# [EXERCISE TASKS]
(1) According to the supplied passage, which mystery writer wrote a thesis on Miss Jean Brodie?
(2) Please say whether each of these statements agrees with the supplied passage, answering yes or no and quoting the deciding words: (a) locksmithing was among the duties expected of a cabinet man in Scotland during the Age of Enlightenment; (b) the 18th century cabinet-maker spent his evenings teaching; (c) Stevenson said that Confessions had never puzzled him.
(3) List the three books whose titles appear in full in the supplied passage, leaving out shortened forms of the titles.

# [SUPPLIED PASSAGE]
========================================================================
Until yesterday I knew James Hogg only as the author The Private Memoirs and Confessions of a Justified Sinner and I don’t know… a lack of curiosity or preoccupation with whatever shiny thing served as a diversion after reading that novel led me elsewhere. I’ll say that his book came to my attention in the first place when I was reading and reading about Muriel Spark’s The Prime of Miss Jean Brodie, a book that if you’re unfamiliar, either so fascinates you that a third or fourth reading still reveals something new, or you don’t like it much at all.

The mystery writer Ian Rankin wrote his thesis on Miss Jean Brodie and in an interview he said that the main character claimed to be a descendant of Willam Brodie, a respected 18th century cabinet-maker who socialized with all the right sorts of people and spent his evenings burgling Edinburgh. Apparently, locksmithing was folded into the expected duties of a cabinet man in Scotland during the Age of Enlightenment and he kept key copies. It was a scandal when he was caught and chattering about living a double life commenced. The affair was among the inspirations for Robert Louis Stevenson’s The Strange Case of Dr. Jekyll and Mr. Hyde. According to Stevenson, another was Confessions, a book he said “has always haunted and puzzled me.”
========================================================================
# [COLLECTED MATERIAL]

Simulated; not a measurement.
{"formula": "Tc", "space_group": "P6_3/mmc", "property": "relaxed structure and ground state", "method": {"name": "PBEsol", "program": "dft", "in_general": "The crystal is relaxed with density functional theory in a plane-wave PAW code, using PBEsol, a GGA functional, with spin. DFT starts from a learned potential's guess (PET-MAD or PET-OMat) where that lies near the starting structure, and from the starting structure too where the guess goes far. A few collinear magnetic orders are tried wherever a moment survives, and the relaxation keeps the starting symmetry unless such an order lowers it. All this is at 0 K, for perfectly ordered crystals, without zero-point energy, spin–orbit coupling, a Hubbard U or long-range dispersion forces."}, "notes": ["Technetium has no stable isotope, so this crystal is radioactive."], "structure": {"cell": {"a": 2.724, "c": 4.358}, "sites": [["Tc", "2c", "1/3", "2/3", 0.25]], "relaxed_in": "PBEsol", "starting_structure": "a measured one from the Crystallography Open Database", "before_relaxation": {"space_group": "P6_3/mmc", "cell": {"a": 2.74, "c": 4.398}, "sites": [["Tc", "2c", "1/3", "2/3", 0.25]]}}, "values": {"volume_Å3_per_atom": 14.0, "density_g_per_cm3": 11.61, "formation_energy_eV_per_atom": 0.0, "band_gap_eV": 0.0, "magnetic_order": "none"}, "measured": ["Measured at an unlisted temperature: a = 2.740 Å and c = 4.398 Å (Trzebiatowski and Rudzinski, Journal of the Less-Common Metals 6, 244, 1964; COD 1541062). The relaxed volume is 2.1% smaller."], "notes_on_the_results": {"notes": ["Relaxed Tc: space group P6_3/mmc, 2 atoms in the primitive cell, 14.00 Å³ per atom, 11.61 g/cm³", "Neighbours: Tc has 12 Tc (6 at 2.69 and 6 at 2.72 Å) [anticuboctahedron].", "Formation energy: 0.000 eV per atom, from hcp Tc (space group P6_3/mmc).", "Magnetism: no moments. No lower state came from starting with parallel or opposed spins.", "Band gap (PBEsol): none, so it is a metal. The density of states at the Fermi level, averaged over about 0.1 eV, is 0.92 per eV per atom."]}, "run_times": {"this_calculation": ["PBEsol single point, 7 runs: from 1 s (2 atoms, 384 k-points, spin-polarised) to 9 s (4 atoms, 1,280 k-points, spin-polarised, light settings) on 4 vCPUs, summing to 30 s.", "PBEsol relaxation, 2 runs (2 atoms): 11 s (8,640 k-points, 5 steps) and 24 s (3,888 k-points, 6 steps) on 4 vCPUs.", "PBEsol single point with band energies (2 atoms, 1,764 k-points, bands at 502 k-points): 3 s on 4 vCPUs (AMD EPYC).", "Together these used 4.5 vCPU-minutes."]}}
========================================================================
# [ANSWERS FOR THIS EXERCISE]
(1) Ian Rankin

(2)
(a) Yes: "locksmithing was folded into the expected duties of a cabinet man in Scotland during the Age of Enlightenment"
(b) No: "spent his evenings burgling Edinburgh"
(c) No: "has always haunted and puzzled me"

(3)
- The Private Memoirs and Confessions of a Justified Sinner
- The Prime of Miss Jean Brodie
- The Strange Case of Dr. Jekyll and Mr. Hyde